## [INSTRUCTIONS FOR THE TASK]
I need the lines below from the one with "RPA@PBEsol (VASP) | n/a | not given" down to the one with "It has no band" reproduced exactly, both ends included, and nothing else.

## [Data items]
=====
Fe2PtSn (F-43m)

Fe2PtSn was derived from Fe2CoGe (F-43m) by replacing Ge by Sn, then replacing Co by Pt.

How was it computed?
We optimised the atoms and lattice with plane-wave r2SCAN in our DFT code, keeping the symmetry. We then ran PBEsol+SOC (VASP) on the result. For comparison we relaxed it with the hybrid HSE06 (our DFT code) and PBEsol (our DFT code).

Computing times, on virtual CPUs of a shared AMD EPYC server
Method | k-points | One run
r2SCAN (our DFT code) | 12×12×12 | 70 s on 1 CPU
r2SCAN (VASP) | 12×12×12 | not given
PBEsol (our DFT code) | 12×12×12 | 44 s on 1 CPU
PBEsol+SOC (VASP) | 12×12×12 | not given
LAK (VASP) | 12×12×12 | not given
TM (VASP) | 12×12×12 | not given
HSEsol (our DFT code) | 10×10×10 | 78 s on 12 CPUs
HSE06 (our DFT code) | 10×10×10 | 48 s on 12 CPUs
RPA@PBEsol (VASP) | n/a | not given
PBEsol+DMFT (w2dynamics) | 16×16×16 | not given
One run is the wall time to compute the 4-atom cell from scratch, at fixed geometry with those k-points, plus any analysis of its bands, orbitals and charges, which differs between methods. The RPA's time for a cell covers about twenty starts of its program, on the primitive cell and several k-meshes, which count as one run. DMFT's k-points and times are for primitive cells, which can have fewer atoms, and one run covers its bands and all the iterations of its loop.

HSE06 tends to make a metal's bands too wide and its moments too large, so a GGA is often nearer to measurement. The density of states is a broadened average over interpolated bands, and can be 20% or more from the value at the Fermi level itself. Bulk Fe2PtSn was computed with parallel spins. At its relaxed geometry under PBEsol, the lower of two antiparallel starts ends about 75 meV per magnetic atom higher, and no other order was tried.

Where are the atoms?
The crystal is cubic (F-43m). Its primitive cell in POSCAR format:
Fe2PtSn
1.0
0 3.1075 3.1075
3.1075 0 3.1075
3.1075 3.1075 0
Fe Pt Sn
2 1 1
Direct
0 0 0
0.75 0.75 0.75
0.5 0.5 0.5
0.25 0.25 0.25

What does the calculation predict?
Formation energy (eV/atom): r2SCAN gives −0.116, HSE06 gives −0.263, PBEsol gives −0.052
Spin moment per atom (μB): r2SCAN gives 1.42, HSE06 gives 1.53, PBEsol gives 1.33, PBEsol+SOC gives 1.35
Volume per atom (Å³): r2SCAN gives 15.00, HSE06 gives 15.23, PBEsol gives 14.57
Bulk modulus (GPa): PBEsol gives 178
Density of states at E_F (states/eV per atom): r2SCAN gives 0.40, HSE06 gives 0.33, PBEsol gives 0.62, PBEsol+SOC gives 0.61
Shear modulus (GPa): PBEsol gives 32

It has no band gap in r2SCAN. It has none in HSEsol or HSE06 either. The hybrid HSEsol in our DFT code disagrees on the shear modulus, giving 52 GPa. Dynamical mean-field theory (PBEsol+DMFT in w2dynamics; U = 6.6 eV and J = 0.82 eV on Fe d) describes the paramagnet at 600 K. Such results depend on U and J. The paramagnet is a bad metal, in which d electrons of Fe scatter too strongly to form quasiparticles, so it has no mass enhancement. It has unscreened d moments of up to 2.7 μB.

What is known of its stability?
At 0 K, r2SCAN finds no imaginary vibration at the zone centre, though HSE06 finds it unstable, with imaginary vibration at the zone centre (down to 144i cm⁻¹). The RPA's numerical error is about 5 meV per atom in a crystal with a clear gap and 15 in one without (40 in a magnetic metal), or at times three times that, so it doesn't resolve smaller differences. Its formation energies count from magnetic elements whose own energies can be 0.1 to 0.2 eV per atom off. In RPA@PBEsol (VASP), at the r2SCAN geometry and so with some strain energy, this crystal's formation energy from the elements is −0.161 eV/atom.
=====
## [SOLUTION BELOW]
RPA@PBEsol (VASP) | n/a | not given
PBEsol+DMFT (w2dynamics) | 16×16×16 | not given
One run is the wall time to compute the 4-atom cell from scratch, at fixed geometry with those k-points, plus any analysis of its bands, orbitals and charges, which differs between methods. The RPA's time for a cell covers about twenty starts of its program, on the primitive cell and several k-meshes, which count as one run. DMFT's k-points and times are for primitive cells, which can have fewer atoms, and one run covers its bands and all the iterations of its loop.

HSE06 tends to make a metal's bands too wide and its moments too large, so a GGA is often nearer to measurement. The density of states is a broadened average over interpolated bands, and can be 20% or more from the value at the Fermi level itself. Bulk Fe2PtSn was computed with parallel spins. At its relaxed geometry under PBEsol, the lower of two antiparallel starts ends about 75 meV per magnetic atom higher, and no other order was tried.

Where are the atoms?
The crystal is cubic (F-43m). Its primitive cell in POSCAR format:
Fe2PtSn
1.0
0 3.1075 3.1075
3.1075 0 3.1075
3.1075 3.1075 0
Fe Pt Sn
2 1 1
Direct
0 0 0
0.75 0.75 0.75
0.5 0.5 0.5
0.25 0.25 0.25

What does the calculation predict?
Formation energy (eV/atom): r2SCAN gives −0.116, HSE06 gives −0.263, PBEsol gives −0.052
Spin moment per atom (μB): r2SCAN gives 1.42, HSE06 gives 1.53, PBEsol gives 1.33, PBEsol+SOC gives 1.35
Volume per atom (Å³): r2SCAN gives 15.00, HSE06 gives 15.23, PBEsol gives 14.57
Bulk modulus (GPa): PBEsol gives 178
Density of states at E_F (states/eV per atom): r2SCAN gives 0.40, HSE06 gives 0.33, PBEsol gives 0.62, PBEsol+SOC gives 0.61
Shear modulus (GPa): PBEsol gives 32

It has no band gap in r2SCAN. It has none in HSEsol or HSE06 either. The hybrid HSEsol in our DFT code disagrees on the shear modulus, giving 52 GPa. Dynamical mean-field theory (PBEsol+DMFT in w2dynamics; U = 6.6 eV and J = 0.82 eV on Fe d) describes the paramagnet at 600 K. Such results depend on U and J. The paramagnet is a bad metal, in which d electrons of Fe scatter too strongly to form quasiparticles, so it has no mass enhancement. It has unscreened d moments of up to 2.7 μB.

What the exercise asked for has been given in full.